Situation Report

A weekly digest of national security, defense, and cybersecurity news from Foreign Policy reporters Jack Detsch and Robbie Gramer, formerly Security Brief. Delivered Thursday.

FP’s Situation Report: Americans in Syria recruited for attacks

By Gordon Lubold  Hagel’s morale-booster at an ICBM site in Wyoming yesterday was punctuated by the news that two Minutemen 3 launch control officers were under investigation for illegal narcotics. AP’s Bob Burns: "Moments before he launched a carefully planned pep talk to members of the Air Force’s nuclear missile force, Defense Secretary Chuck Hagel ...

By Gordon Lubold 

By Gordon Lubold 

Hagel’s morale-booster at an ICBM site in Wyoming yesterday was punctuated by the news that two Minutemen 3 launch control officers were under investigation for illegal narcotics. AP’s Bob Burns: "Moments before he launched a carefully planned pep talk to members of the Air Force’s nuclear missile force, Defense Secretary Chuck Hagel was undercut by yet another sign of trouble in their ranks: a drug probe of two missile officers. Hagel flew here Thursday to deliver a message he felt needed to be heard by men and women who sometimes tire of toiling in a job that can seem like military oblivion. He wanted to buck them up, while also insisting they live up to their own standards, which he said should never be compromised in a business as potentially dangerous as the launching of the world’s deadliest weapons. ‘We depend on your professionalism,’ he declared to an assembly of members of the 90th Missile Wing, which operates 150 Minuteman 3 intercontinental ballistic missiles, one third of the entire ICBM force.
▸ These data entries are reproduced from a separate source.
Computed values

rocksalt InAs [Fm3̄m], In-site Hg (HgIn), 1/16 substitution; DFT (PBEsol); a-axis length: 5.657 angstrom; avg. dopant–NN distance (6 neighbors): 2.842 angstrom; lattice volume change on a per-atom basis: 0.017 %
Ba2In4GeSn3 [P-4m2]; DFT (r2SCAN); a-axis length: 5.287 angstrom; unit-cell edge length c: 10.94 angstrom
AlIn₂ [Fddd]; DFT (r2SCAN); a-axis length: 5.692 angstrom; unit-cell edge length b: 9.460 angstrom; unit-cell edge length c: 20.82 angstrom; mass per unit volume: 6.082 g cm⁻³; mean nearest-neighbor separation: 2.922 angstrom; shortest nearest-neighbor distance: 2.764 angstrom
Ni₅Ir₅La₂ [Pmmm]; DFT (r2SCAN); a-axis length: 4.021 angstrom; unit-cell edge length b: 5.274 angstrom; unit-cell edge length c: 8.943 angstrom
ordered YAs₀.₇₅Sb₀.₂₅ [Cmmm]; DFT (r2SCAN); a-axis length: 8.390 angstrom; unit-cell edge length b: 11.85 angstrom; unit-cell edge length c: 4.182 angstrom
AgScNa₂Cl₆ [R3]; DFT (r2SCAN); a-axis length: 6.810 angstrom; unit-cell edge length c: 18.08 angstrom
ZrCa₂O₄ [Pbam]; hybrid DFT (HSE06); a-axis length: 5.711 angstrom; unit-cell edge length b: 9.878 angstrom; unit-cell edge length c: 3.281 angstrom
NbHf₂C₃ [P3̄m1]; DFT (r2SCAN); a-axis length: 3.240 angstrom; unit-cell edge length c: 7.941 angstrom
FeAl2 [P4/mmm], Zn substituting for Fe, 1 in 8; DFT (PBEsol); a-axis length: 4.144 angstrom; unit-cell edge length c: 2.642 angstrom; avg. dopant–NN distance (10 neighbors): 2.542 angstrom; lattice volume change on a per-atom basis: 1.510 %
GaIrTiMg [F4̄3m], Ti-site Nb (NbTi), 1/16 substitution; DFT (r2SCAN); a-axis length: 6.208 angstrom; avg. dopant–NN distance (8 neighbors): 2.710 angstrom; lattice volume change on a per-atom basis: 0.280 %
In₂Ag₇Au₃ [P3m1]; DFT (r2SCAN); a-axis length: 3.002 angstrom; unit-cell edge length c: 28.22 angstrom
Sr3Bi2Se6 [R-3m], Sn substituting for Bi, 1 in 6; r2SCAN+D3(BJ); a-axis length: 4.288 angstrom; unit-cell edge length c: 61.32 angstrom; avg. dopant–NN distance (6 neighbors): 2.959 angstrom; lattice volume change on a per-atom basis: -0.517 %
CuClI [P1̄]; DFT (PBEsol); a-axis length: 4.121 angstrom; unit-cell edge length b: 6.439 angstrom; unit-cell edge length c: 6.598 angstrom; mass per unit volume: 4.879 g cm⁻³; mean nearest-neighbor separation: 2.349 angstrom; shortest nearest-neighbor distance: 2.259 angstrom
V₃C [Pmmn]; DFT (r2SCAN); a-axis length: 4.184 angstrom; unit-cell edge length b: 7.871 angstrom; unit-cell edge length c: 2.797 angstrom; mass per unit volume: 5.942 g cm⁻³; mean nearest-neighbor separation: 1.992 angstrom; shortest nearest-neighbor distance: 1.957 angstrom
B11 AgTi, Ag-site Ni (NiAg), doped with 6.25% nickel; DFT (r2SCAN); a-axis length: 2.887 angstrom; unit-cell edge length c: 8.147 angstrom; avg. dopant–NN distance (12 neighbors): 2.894 angstrom; lattice volume change on a per-atom basis: -0.900 %
InIr₂Mg [Fm3̄m]; DFT (r2SCAN); a-axis length: 6.314 angstrom
VTi₃O₈ [Immm]; DFT (PBEsol); a-axis length: 5.824 angstrom; unit-cell edge length b: 6.456 angstrom; unit-cell edge length c: 6.485 angstrom
SrBaPBr [R3m]; hybrid DFT (HSE06); a-axis length: 4.575 angstrom; unit-cell edge length c: 23.04 angstrom; mass per unit volume: 4.006 g cm⁻³; mean nearest-neighbor separation: 3.154 angstrom; shortest nearest-neighbor distance: 3.045 angstrom
SnZnCu₂O₄ [C2/m]; DFT (r2SCAN); a-axis length: 11.70 angstrom; unit-cell edge length b: 3.159 angstrom; unit-cell edge length c: 5.459 angstrom
MoSrF₆ [Fm3̄m], F-site O (OF), 1/24 substitution; DFT (PBEsol); a-axis length: 8.686 angstrom; avg. dopant–NN distance: 1.699 angstrom; lattice volume change on a per-atom basis: -0.314 %
VTi₃C₂ [P6₃/mmc], vanadium-site W (W_V), 1/8 substitution; DFT (r2SCAN) (remark: doubtful); a-axis length: 3.027 angstrom; unit-cell edge length c: 19.08 angstrom; avg. dopant–NN distance (12 neighbors): 2.977 angstrom; lattice volume change on a per-atom basis: 2.274 %
ordered Sc₀.₆₂₅In₀.₃₇₅N [Amm2]; DFT (r2SCAN); a-axis length: 3.241 angstrom; unit-cell edge length b: 12.88 angstrom; unit-cell edge length c: 9.141 angstrom
Nb14MoIn [P4/mmm], V substituting for Nb (site 2 of 5), 1 in 28; DFT (r2SCAN); a-axis length: 6.584 angstrom; unit-cell edge length c: 6.614 angstrom; avg. dopant–NN distance (8 neighbors): 2.865 angstrom; lattice volume change on a per-atom basis: -0.774 %
SnRh₃Sr₂ [R3̄m], Sn-site Bi (BiSn), 1/4 substitution; DFT (r2SCAN); a-axis length: 5.804 angstrom; unit-cell edge length c: 12.81 angstrom; avg. dopant–NN distance (6 neighbors): 2.761 angstrom; lattice volume change on a per-atom basis: 0.875 %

"What Hagel did not count on was the news – disclosed just as he was preparing to deliver his words of praise and encouragement – that two Minuteman 3 launch control officers at an ICBM base in Montana had been removed from duty because they were under investigation for illegal narcotics. Details of the illegal narcotics case were not released, but the two officers were members of the 341st Missile Wing at Malmstrom Air Force Base, Mont. The Air Force Office of Special Investigations was handling the probe. Hagel did not mention the news, which he was told about by aides while he was visiting a missile launch control center in "Flight Echo" of the 319th Missile Squadron at a remote site just across the state line in his home state of Nebraska." Hagel was the first defense secretary since Caspar Weinberger in 1982 to visit an ICBM launch control center, described by Burns as a "pill-shaped capsule" buried at least 60 feet below ground. Read the rest here.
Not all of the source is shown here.